I am not a bigwig, not powerful or influential, not someone who can gather his forces for a raid against the enemy. My voice is indistinguishable from the background hum of millions of other voices, the general cacophony of tiny people with tiny voices shouting from the top of their lungs to be heard.
I haven’t got anything original to say, nothing new or fascinating. My thoughts are bland and common, and my life is just like everyone else’s. A bit of this, a bit of that, and that’s it. I have no reason to believe I can add anything to the world which isn’t already there. I have no reason to believe I am any more creative than anyone else. And I don’t believe it.
Things happen all around me, and I can’t do anything about them. People cry and laugh, smile and frown, and nothing I do or say will make any difference. A bike collides with a car, I can’t stop that. A swan bites another swan, they fight, the entire scene goes from beautifully calm to bickeringly chaotic in a split second, and I can’t do anything about it. My neighbour trips and hurts her leg and an ambulance takes her away and I just stand there, looking at the scene, doing nothing, not knowing what to do. Impact? How can I have an impact on the world if I can’t even have an impact in my own neighbourhood?
How can I have an impact in the world when I have a hard time getting my sons to listen to me?
Yesterday I bicycled behind a woman in the bike lane. She had one full plastic bag on each side and one big box in one hand while she tried to navigate through the wind gusts along the lakes. For hundred meters or so, I remained behind her, feeling sorry for her, happy I had a cargo bike. Of course, my cargo bike was empty, but it was more stable in the wind and if I had needed to carry stuff, I wouldn’t have been a problem. For hundred meters or so, I stayed behind her, waiting for her to move to one side so that I could pass her.
For hundred meters or so, I avoided doing good.
But then she stopped. And when I passed her, I stopped too, and asked her if I could help. Do you need a hand, I said. Yes, she said. Yes, you’re very kind.
I put the big box in my cargo bike and followed her all the way back to her house, 200 meters down the road.

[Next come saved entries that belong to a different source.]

r²SCAN gives P at the Σ11 (113)[1-10] symmetric tilt grain boundary in fcc Rh (substituting on the most compressed Rh site, one solute atom per 0.84 nm²) (remark: this method missed its lab check) a segregation energy from substitutional solution in bulk rhodium (negative when the solute is bound) of -0.05 eV.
Calculated properties

TaW6 in No. 69, ε_biax = +2% in the (010) plane | PBE | a: 3.259 Å | unit cell dimension b: 4.453 Å | lattice parameter c: 32.27 Å | mass density: 18.21 g/cc | mean nearest-neighbour distance: 2.759 Å | smallest first-neighbour distance of tantalum: 2.759 Å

We ran SCAN+rVV10 on Li4SrSb2 in R-3m and found that its formation energy from the elements is -0.87 eV/atom. We ran MS1 on β-Y₂NCl₃ and found that its atomic volume is 24.1 Å^3/atom. Measurements on Y2NCl3 (C2/m) find a volume of 21.86 Å³/atom (diffraction). We ran DFT (r2SCAN) on Ag2 Pd1 Sn4 in R3̄m (remark: without LO-TO splitting) and found that its highest optical phonon frequency at Γ is 176 cm⁻¹. When Bi1 Ga1 In3 P3 in Cm is calculated with DFT (r2SCAN), the atomic volume is 27.0 Å^3/atom. We ran LDA (VWN) on CsLi2As in R-3m and found that its harmonic mean of the directional hole effective masses is 0.329 m_0. When Ag3 In1 Zr4 in P4/mmm is calculated with SevenNet-0 (machine-learned potential), the VRH shear modulus G is 25.12 GPa, the VRH Young's modulus is 69.85 GPa, the elastic stiffness c11 is 114.9 GPa, the elastic stiffness c12 is 85.70 GPa, the elastic stiffness c13 is 110.3 GPa and the elastic stiffness c33 is 179.1 GPa. When Ba2 N1 Pt1 Zn1 in P4/mmm is calculated with BEEF-vdW, the density of states within about 0.2 eV of the Fermi energy is 0.772 states/eV per atom. We ran HSEsol+SOC on ordered Ti₀.₅Zr₀.₅Ni in Amm2 (constrained to the ScZrNi₂ lattice) and found that its density of states within about 0.2 eV of the Fermi energy is 0.684 states/eV per atom and its average Fermi velocity is 3.129 10⁵ m/s. We ran HISS+SOC on Mo2 Re1 S1 Se5 in Cm ((001)-plane biaxial strain: -1.6%) and found that its density of states within about 0.2 eV of the Fermi energy is 0.363 states/eV per atom. We ran PET-MAD-S 1.6 (machine-learned potential) on Be2 Cd1 S1 Se2 in Cmc2₁ and found that its atomic volume is 19.3 Å^3/atom. We ran DFT-PBEsol on Al5 Co1 Ta1 in P4/mmm and found that its lowest optical-branch frequency at the BZ center (negative for an imaginary mode) is 141.2 cm⁻¹, its phonon-induced electrical resistivity parallel to the basal plane at 300 K is 20.08 μΩ cm, its 300 K lattice-scattering resistivity along c is 38.97 μΩ cm, its electron-phonon coupling parameter is 0.490 and its electron MFP at 300 K is 6.170 nm. When Ga1 P1 Zr2 in R3̄m is calculated with DFT-PBEsol, the bulk elastic modulus is 124 GPa. When Cu3 S4 Ti1 in P4̄3m is calculated with hybrid DFT (HSE06), the formation energy from the elements is -0.72 eV/atom. When NbTe3Se8 in C2/m is calculated with rVV10, the formation energy from the elements is -0.15 eV/atom. When ordered W₀.₇₅Mo₀.₂₅SO in Pm (-3% [100] uniaxial strain, lateral dimensions fixed) is calculated with DFT (LDA), the calculated Eg^dir is 1.140 eV. When Al1 C1 Ta2 in R3̄m is calculated with DFT (r2SCAN), the formation energy from the elements is -0.49 eV/atom. When Ac1 As4 K2 La1 Li4 in C2/m is calculated with hybrid DFT (HSE06), the volumetric mass density is 4.213 g cm⁻³, the mean distance to the closest neighbouring atom is 2.818 angstrom, the a is 19.12 angstrom, the lattice parameter b is 4.481 angstrom, the unit-cell edge length c is 7.767 angstrom and the angle between the a and c axes of the conventional cell is 113.9 deg. When MgTiTeO6 in P312 is calculated with DFT-PBEsol, the formation energy from the elements is -2.12 eV/atom. When B2 C1 Rh2 Y1 in I4/mmm is calculated with DFT-PBEsol, the formation energy from the elements is -0.63 eV/atom. When Bi2Sb4O8S in P-1 is calculated with DFT-PBEsol, the atomic volume is 17.6 Å^3/atom. When ordered ZrAgAl₀.₇₅Ga₀.₂₅ in Imm2 is calculated with SevenNet-l3i5 (machine-learned potential), the atomic volume is 18.6 Å^3/atom. We ran hybrid DFT (HSE06) on Al4 As5 B1 in R3m and found that its CBM effective mass is 0.14 m_0. We ran hybrid DFT (HSE06) on Al3BN2P2 in P-4m2 (at 8 GPa) and found that its calculated band gap is 1.00 eV. When MoP4 in C2/m is calculated with PET-OMat-S (machine-learned potential), the atomic volume is 16.4 Å^3/atom.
DFT results

Formula & Space group & System & Method & κL,a [W/m·K] & LTC along the b-axis [W/m·K] & LTC along the c-axis [W/m·K] \\
\hline
triclinic SrMgNi(PO4)2 & P-1 & at 300 K & r²SCAN+U & 3.2 & 2.3 & 2.4 \\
DFT results

- Sc2GaAl3N6 (Cm): PBE energy relative to the C2/m order with 57% unlike pairs -24.88 meV/atom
Computed values

1. palladium selenide Pd₃Se₂ (space group Cmcm), (100) slab, t_film = 7.1 Å: MACE-MPA-0 (machine-learned potential) surface formation energy 0.5 J/m^2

Simulation summary

reaction CH3* → CH2* + H* on Al-terminated θ-CuAl2(001) precovered with 8.2 CH3 per nm², periodic surface cell of 1.46 square nanometres by rev-vdW-DF2 (remark: not checked against measurements; the surface itself rearranges; the layer rearranges into a higher form than its reference, and a lower one may exist) -> reaction energy with each species adsorbed separately 0.17 eV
At the GGA-PBE level, Cr3BC2 (space group P63mc) shows a largest single-site spin moment (m_max) of 0.000 Bohr magnetons.
At the PBE+U level, CoFe3Tl4O8 (space group #3) shows a largest single-site spin moment (m_max) of 4.260 Bohr magnetons.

DFT results

Crystal & Symmetry & Method & ε$_1$ at 633 nm & Imaginary part of the dielectric constant at a wavelength of 633 nm \\
\hline
rhombohedral CaLaSeS & R3m & r²SCAN+rVV10 & 2.3 & 2.2 \\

Formula	Symmetry	Method	Result
Cu2CoGa	P4/mmm	r2SCAN	unsigned quadrupole coupling constant (QCC) of Co 30.7 MHz; maximum cobalt nuclear quadrupole resonance (NQR) frequency 6.58 MHz; gallium electric field gradient (Vzz) 2.50 ×10²¹ V/m²; Ga quadrupolar asymmetry parameter ηQ 0.00; unsigned quadrupole coupling constant (QCC) of Ga 10.3 MHz; maximum gallium nuclear quadrupole resonance (NQR) frequency 5.16 MHz
Ca2 N1 Pd1 Ru1	P4/mmm	r2SCAN	E_form -0.59 eV atom⁻¹
Ag2Au6Ge	Cmmm	r2SCAN	average Bader volume of Ag 16.1 Å³; average Bader volume of Au 18.9 Å³; average Bader volume of Ge 15.5 Å³
As1 S2 Si1 Y4	P2/m	r2SCAN	dNN(Y–Si) 2.81 Å; dNN(Y–As) 2.85 Å; dNN(Y–S) 2.85 Å
Mg1 Rh1 Sc1	Pnma	r2SCAN	scandium electric field gradient (Vzz) 1.58 ×10²¹ V/m²; Sc quadrupolar asymmetry parameter ηQ 0.09; unsigned quadrupole coupling constant (QCC) of Sc 8.39 MHz; maximum scandium nuclear quadrupole resonance (NQR) frequency 1.80 MHz; magnesium electric field gradient (Vzz) -0.94 ×10²¹ V/m²; Mg quadrupolar asymmetry parameter ηQ 0.15
In3 La9 N2	P-3m1	r2SCAN	ρλ product along the least favorable axis 30.9 ×10⁻¹⁶ Ω m²; transport spin polarisation -9 %
La2Cu5Zn	Cmcm	r2SCAN	ρλ product along the least favorable axis 30.9 ×10⁻¹⁶ Ω m²
As2 Ge1 Rb2	Ibam	r2SCAN+rVV10	number of 4p electrons per rubidium atom in filled states 6.0; normalized first moment of the occupied Rb 4p projected density of states about the VBM -11.95 eV; number of 4s electrons per germanium atom in filled states 1.3; normalized first moment of the occupied Ge 4s projected density of states about the VBM -9.06 eV; number of 4p electrons per germanium atom in filled states 2.5; number of 4s electrons per arsenic atom in filled states 1.7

Simulation summary

[r2SCAN+rVV10] Ta₂Co₃Au₂ [R3̄m, #166], neutral vacant Au site, relative to the pure elements, supercell of 28 atoms (remark: doubtful: it includes the strain energy of another functional's geometry): formation enthalpy = 0.70 eV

Simulation summary

Within r2SCAN meta-GGA, LiNbO3-type LiUO$_3$ is found to have a mean atomic volume of 12.8 Å^3/atom. Within r2SCAN+U, the indium vanadium fluoride In$_4$VF$_7$ [Cm] is found to have a mean atomic volume of 19.1 Å^3/atom. Within r2SCAN meta-GGA, Ba$_2$CdTl$_3$ intermetallic [P3m1] is found to have a mean atomic volume of 34.5 Å^3/atom. Within HSEsol, LuGeCl$_7$ [R$\bar{3}$] is found to have a mean atomic volume of 39.5 Å^3/atom.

DFT results

crystal, space group, functional, energy of formation [eV per atom]
RbSeO2F, P21/m, r2SCAN, -1.65
ZnSbBO5, "C2/c, no. 15", r2SCAN, -1.84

Computed values

Task: estimate the DFT (r2SCAN) result for Ta2TiP [Cmcm].
Answer: nearest-neighbour Ta–P distance 2.52 Å and nearest-neighbour Ti–P distance 2.63 Å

Simulation summary

Formula, Space group, Case, experiment, Method, Result
ferroelectric orthorhombic ZrO2, -, -, -, r2SCAN+rVV10, energy relative to the fluorite structure -34.23 meV/atom
Nb3V3SnGe, Pmm2, -2.4% uniaxial strain along [010], -, GGA-PBE, volume 16.2 Å³/atom
Fe2PtNi, Pmmm, -, -, LDA, net moment 1.51 μB/atom
NiPt, R-3m, -, "Ni0.5Pt0.5 (alloy, Fm-3m): ordered moment = 0.28 μB (for Ni, magnetic diffuse neutron scattering)", vdW-DF-C09, density of states within about 0.2 eV of the Fermi level 1.575 states/eV per atom; mean Fermi velocity 3.156 10⁵ m/s; spin polarisation near the Fermi level -66.94 %; largest spin moment on one atom 0.783 μB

{"formula": "amorphous InGaZnO4", "case": "In atom (with a share of the trapped electrons; neighbours O at 2.15, 2.20 and 2.22 Å; nearest metal In at 2.85 Å; 2.95 Å from the defect) at interstitial H (charge -1; as a hydroxyl; nearest metals Ga at 2.7 Å, In at 2.8 Å, In at 2.8 Å, Zn at 2.9 Å and In at 2.9 Å)", "xc": "DFT-r2SCAN", "remark": "a learned potential made the glass; it may ionize in a larger cell; metals trap two of the electrons, and in HSE06 such forms are almost never as stable as charge +1", "s-electron gain inside the atomic sphere vs. the same atom with no defect": 0.21}
{"formula": "amorphous In-Ga oxide (In:Ga = 1:1)", "case": "Ga atom (with a share of the trapped electrons; neighbours O at 1.82, 1.86 and 1.90 Å; nearest metal In at 2.60 Å; 4.5 Å from the defect) at interstitial H (charge -1; as a hydroxyl; nearest metals Ga at 2.5 Å, In at 2.6 Å, In at 2.8 Å, In at 2.9 Å and In at 3.0 Å)", "xc": "DFT-r2SCAN", "remark": "a learned potential made the glass; metals trap two of the electrons, and in HSE06 such forms are almost never as stable as charge +1; includes a lasting rearrangement of the glass", "s-electron gain inside the atomic sphere vs. the same atom with no defect": 0.08}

First-principles data

r2SCAN run on ordered Zr0.5Ti0.5O2 (100) surface [C2/m], 10.1 Å thick finished: IP = 6.23 eV
r2SCAN+D3(BJ) run on aluminum oxychloride [Pmmn], isolated sheet, 3-layer finished: IP = 8.22 eV
HSE06 run on Sr2ZrTiO6 [I4/m], (100) surface, 11.4 Å film finished: IP = 7.02 eV
PBE run on GaAl2P3 (11-20) surface [P3m1], 7.7 Å thick finished: IP = 5.66 eV
PBEsol run on HfZrO4 [P21], (001) surface, 10.5 Å film finished: IP = 3.82 eV
HSE06 run on potassium phosphide (0001) surface [P6_3/mmc], 20.3 Å thick finished: IP = 2.41 eV
PBE+D3(BJ) run on BeZnO2 (110) surface [I-42d], 9.0 Å thick finished: IP = 6.32 eV
PBE run on wurtzite cadmium sulfide (11-20) surface [P6_3mc], 6.3 Å thick finished: IP = 6.09 eV [experimental value: CdS (P63mc): ionisation energy 7.21 eV]
SCAN run on stishovite (silica) [P4_2/mnm], (110) face, 14.8 Å thick finished: IP = 8.28 eV [experimental value: SiO2 (amorphous): ionisation energy 9.4 eV]
PBEsol run on layered hexagonal AlN [P63/mmc], (0001) surface, 8.4 Å film finished: IP = 5.46 eV [experimental value: AlN (P63mc): ionisation energy 9.5 eV (air-exposed epitaxial film, unchanged after sputter and anneal, synchrotron ARUPS)]
LDA run on rock-salt SrS [Fm-3m], (001) surface, 11.8 Å film finished: IP = 4.74 eV
PBE+D3(BJ) run on ordered Mg0.5Zn0.5O (11-20) surface [R3m], 9.7 Å thick finished: IP = 5.59 eV
vdW-DF-cx run on CuInSTe [R3m], (11-20) surface, 8.4 Å film finished: IP = 4.92 eV
revTPSS run on chalcopyrite cadmium germanium arsenide (110) surface, 4.2 Å thick finished: IP = 5.37 eV
r2SCAN run on A-type lutetium oxide (10-11) surface [P-3m1], 8.1 Å thick finished: IP = 5.72 eV
LDA run on MgCd3Te4 [R3m], (11-20) surface, 6.9 Å film finished: IP = 5.45 eV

H loss from cyclo[C(CH₂)CHCHCHCH]* to the surface, giving cyclo[C(CH)CHCHCHCH]* + H*, on Ru(0001) was studied in harmonic transition-state theory on r2SCAN+rVV10//rev-vdW-DF2 (remark: the same calculation in rev-vdW-DF2 missed its lab check on barriers), where its log10 k_fwd (s⁻¹) at 200 °C equals 7.2, its log10 k_fwd (s⁻¹) at 300 °C equals 8.3, its log10 k_fwd (s⁻¹) at 400 °C equals 9.0, its log10 of the reverse rate coefficient in s⁻¹ per surface site at 300 °C, for unit coverages of the reacting species equals 7.7 and its common logarithm of the reaction probability per molecule striking the surface from the gas at 300 °C equals 0.0.

chain-C6(ad) → CCCCC(ad) + C(ad) on molybdenum (110) (chain-C6: a chain of bare carbon atoms) was studied in harmonic transition-state theory on r2SCAN+rVV10//rev-vdW-DF2 (remark: the same calculation in rev-vdW-DF2 missed its lab check on barriers), where its log10 k_fwd (s⁻¹) at 200 °C equals -3.2, its log10 k_fwd (s⁻¹) at 300 °C equals -0.3, its log10 k_fwd (s⁻¹) at 400 °C equals 1.8 and its log10 of the reverse rate coefficient in s⁻¹ per surface site at 300 °C, for unit coverages of the reacting species equals -1.3.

Simulation summary

compound, space group, case, theory, result, observed
Li3GaN2, Ia-3, -, r2SCAN meta-GGA, formation energy -0.66 eV per atom, -
Cs5As3O10, P4_12_12, -, r2SCAN meta-GGA, atomic volume 21.2 A^3/atom, -
Mg21Ta10N30, Cm, -, GGA-PBEsol, formation energy -1.11 eV per atom, -
Rb2Na(20-23), P6_3/mmc, -, r2SCAN+rVV10, surface energy per unit area 0.10 J/m^2, -
IrPd21Ge8Te6(001), Cm, -, the study of adsorption in BEEF-vdW (on RPBE's structures), BEEF-vdW ensemble uncertainty in the H adsorption energy 0.26 eV; BEEF-vdW ensemble uncertainty in the S adsorption energy 0.14 eV; σ_BEEF-vdW(ΔE_ads(H) − ΔE_ads(S)) 0.15 eV, -
NbGeSb, P4/nmm, -, revTPSS, net magnetic moment μ 0.00 Bohr magnetons per atom, -
SrTe2O7, P2/c, -, r2SCAN meta-GGA, net magnetic moment μ 0.00 Bohr magnetons per atom, -
ScHf4TaO12, Cmm2, -, HSE06 hybrid DFT, net magnetic moment μ 0.00 Bohr magnetons per atom, -
Nd16O25, R3, -, r2SCAN meta-GGA, atomic volume 17.0 A^3/atom, -
AgHgCdGaS4, Pc, -, DD-r2SCANH with spin-orbit coupling, calculated Eg 2.00 eV, -
Fe5AlB4, Pmmm, -, r2SCAN meta-GGA, atomic volume 9.0 A^3/atom, -
ordered Ga0.5Al1.5O3, Pna2_1, -, r2SCAN meta-GGA, net magnetic moment μ 0.00 Bohr magnetons per atom, -
YAlO3, R-3c, -, r2SCAN meta-GGA, formation energy -3.61 eV per atom, "YAlO3 (perovskite, Pnma): formation enthalpy = -1813.4 kJ/mol (298 K)"
Ru2Pt, R-3m, -, r2SCAN meta-GGA, bulk elastic modulus 307 GPa, -
AgCuZnSiS4(210), Pna2_1, -, r2SCAN meta-GGA, surface energy per unit area 0.31 J/m^2, -
Na2Si4O9, P-1, -, HSE06 hybrid DFT, calculated Eg 6.22 eV, -
CuMn2GaO6, C2/c, -, r2SCAN+U, net magnetic moment μ 0.00 Bohr magnetons per atom, -
Zn3(OH)2S2, Fdd2, -, HSE06 hybrid DFT, calculated Eg 2.84 eV, -
KRh2Sb2, Pnma, -, r2SCAN+rVV10, atomic volume 23.5 A^3/atom, -
KIr2O4, Pmmn, "neutral point defect V_O, O-rich", r2SCAN meta-GGA, formation enthalpy 2.67 eV, -
Ca4Ir6O19(100), I23, -, r2SCAN meta-GGA, surface energy per unit area 0.98 J/m^2, -
Sc3Zr2Ni5Sn5(010), Imm2, no spin, r2SCAN meta-GGA, surface energy per unit area 1.50 J/m^2, -
Pa4HfV4Si3O28, R3, -, r2SCAN meta-GGA, net magnetic moment μ 0.00 Bohr magnetons per atom, -
Co2Pd, I4/mmm, -, r2SCAN meta-GGA, crystallographic density Dx 10.07 g/cc; formation energy ΔEcp relative to the most competing phases 64 meV per atom; atomisation energy per atom 4.47 eV per atom; N(EF) 0.80 per eV per atom, -
Cu2BeSiSe2S2, Pc, -, HSE06 hybrid DFT, calculated minimum vertical gap between the valence and conduction bands 2.97 eV; crystallographic density Dx 4.37 g/cc; formation energy ΔEcp relative to the most competing phases 9 meV per atom, -
NaYZn(SO4)3, R3c, -, HSE06 hybrid DFT, calculated Eg 6.63 eV, -
LaInSe2, R-3m, -, "the study of doping limits (r2SCAN+rVV10, against HSE06's band edges)", p-type pinning energy relative to the VBM 0.08 eV, -
Al8NbMo3N16H8, P-3m1, -, r2SCAN meta-GGA, crystallographic density Dx 3.60 g/cc; formation energy ΔEcp relative to the most competing phases 72 meV per atom; atomisation energy per atom 5.07 eV per atom; N(EF) 0.10 per eV per atom, -
ZnNiP2S6, P21/c, (001) surface, r2SCAN+rVV10, IP 6.45 eV, -
Bi2Nb4O13, Cmc2_1, -, r2SCAN+rVV10, atomic volume 12.4 A^3/atom, -
MoSb2O8, P-1, -, HSE06 hybrid DFT, calculated Eg 1.88 eV, -
FeTaO4, P2/c, -, r2SCAN+U, atomic volume 10.9 A^3/atom, -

First-principles data

1. trigonal MgZn3S2Se2(11-20) surface (P3m1, no. 156), 4.0 Å thick: PBEsol+D3(BJ) (remark: doubtful: it includes the strain energy of another functional's geometry) γ_surf 0.62 J/m^2
2. HfZr2N3 (I4/mmm), (110) surface, 9.1 Å film: DFT-PBEsol γ_surf 1.68 J/m^2
3. AuCu3O2 (R-3m), (0001) surface, 11.6 Å film: WC (remark: doubtful: it includes the strain energy of another functional's geometry) γ_surf 0.68 J/m^2
4. Heusler TiFe2Sn (Fm-3m), (110) surface, 4.2 Å film: DFT-PBE (remark: doubtful: it includes the strain energy of another functional's geometry) γ_surf 1.72 J/m^2
5. cubic GeNiSi(110) surface (F-43m, no. 216), 5.9 Å thick: DFT (LDA) (remark: doubtful: it includes the strain energy of another functional's geometry) γ_surf 1.35 J/m^2
6. h-magnesium oxide(10-10) surface (P6_3/mmc, no. 194), 9.1 Å thick: DFT (LDA) (remark: doubtful: it includes the strain energy of another functional's geometry) γ_surf 1.34 J/m^2; vs experimental value: MgO (Fm-3m): surface energy 1.2 J/m² (single crystal, solid-vapour)
7. rhombohedral dimolybdenum nitride(10-11) surface (R-3m, no. 166), 9.8 Å thick: MACE-MPA-0 (machine-learned potential) γ_surf 1.74 J/m^2
8. zinc-blende InP (F-43m), (110) surface, 10.4 Å film: DFT-PBEsol γ_surf 0.71 J/m^2; vs experimental value: surface energy 0.86 J/m² ((110) face, fracture surface energy)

- PtPdFeMn (space group Pmm2): WC (remark: not the ground state) density of states within about 0.2 eV of the Fermi level 0.865 states/eV per atom, mean Fermi velocity 3.345 10⁵ m/s, spin polarisation near the Fermi level -39.91 %, largest spin moment on one atom 3.527 μB
- NiPdSi$_2$ (space group Pmn2$_1$), ε_[001] = +3%, uniaxial: DFT-PBEsol density of states within about 0.2 eV of the Fermi level 0.276 states/eV per atom
- NbTa$_3$C$_4$ (space group Pmmm): LAK (remark: doubtful: the k-mesh, or the interpolation on it, may be too coarse) density of states within about 0.2 eV of the Fermi level 0.294 states/eV per atom
- NiPdCoFe (space group Pmmm), ε_[100] = -3%, uniaxial: DFT-PBE density of states within about 0.2 eV of the Fermi level 0.642 states/eV per atom, spin polarisation near the Fermi level -55.39 %, largest spin moment on one atom 2.875 μB
- marcasite-type CoSb$_2$: DFT (LDA) density of states within about 0.2 eV of the Fermi level 0.344 states/eV per atom
- NbTiSi$_2$ (space group Cmmm), +1.2% (001) biaxial strain: DFT-PBEsol density of states within about 0.2 eV of the Fermi level 0.521 states/eV per atom, energy relative to the unstrained cell 2.281 meV/atom, mean in-plane stress, positive in tension 2.353 GPa
- FeNbAs2Cl2 (space group P-6m2), +2% biaxial strain in the (0001) plane: vdW-DF-cx density of states within about 0.2 eV of the Fermi level 0.577 states/eV per atom, spin polarisation near the Fermi level 24.32 %, largest spin moment on one atom 0.525 μB, mean in-plane stress, positive in tension 2.279 GPa
- MoVS2Se2 (space group P-6m2): DFT (LDA) density of states within about 0.2 eV of the Fermi level 0.428 states/eV per atom, spin polarisation near the Fermi level -6.15 %, largest spin moment on one atom 0.486 μB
When alpha-AuO2F6 (external pressure of 1 GPa) is calculated with HSE06+D3(BJ) (remark: without LO-TO splitting), the highest zone-center phonon frequency is 2009 cm-1.
When tetragonal Co-Al-Ru-Cu compound CoAlRuCu in I4/mmm, No. 139 is calculated with HISS, the volume is 12.8 Å³/atom.
We ran PET-OMAD-S (machine-learned potential) on monoclinic Mg-Pt-Au-Ga compound Mg4Pt3AuGa2 in C2, No. 5 (biaxially strained by +3% in the (001) plane) and found that its lowest optical phonon at the zone centre (negative if imaginary) is 51.43 cm⁻¹.
When Ag2SnSSe2 in Cmc21 is calculated with optPBE-vdW, the formation energy is -0.24 eV/atom.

First-principles data

| crystal | symmetry | theory | enthalpy of formation [eV/atom] |
|---|---|---|---|
| Ag₇Au₂ | P-62m, No. 189 | r2SCAN | -0.02 |
| IrZn₄ | Im-3m, No. 229 | r2SCAN | -0.15 |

She thanked me once, she thanked me twice. You’re very kind. Thank you, you’re very kind. Fedt, man.
I cannot change the world. I am but a small cog in an enormous wheel, and I hope I remain that. I don’t think my actions are important for the rest of humanity, nor that they ever will be. I do my best to do good, I help those who are stuck along windy lakes and tell my wife I kind of like her a lot. (I am still Norwegian, word like love are still too big for most Norwegian mouths, even when they’re true.) But I am not under the illusion that I will ever have a big impact on the world.
But you made an impact for 200 meters, right? You made an impact on someone’s world?
Do good wherever you are, whenever you can. Let’s start with that.
You cannot change the world? You can. It’s just a matter of how you define ‘world’.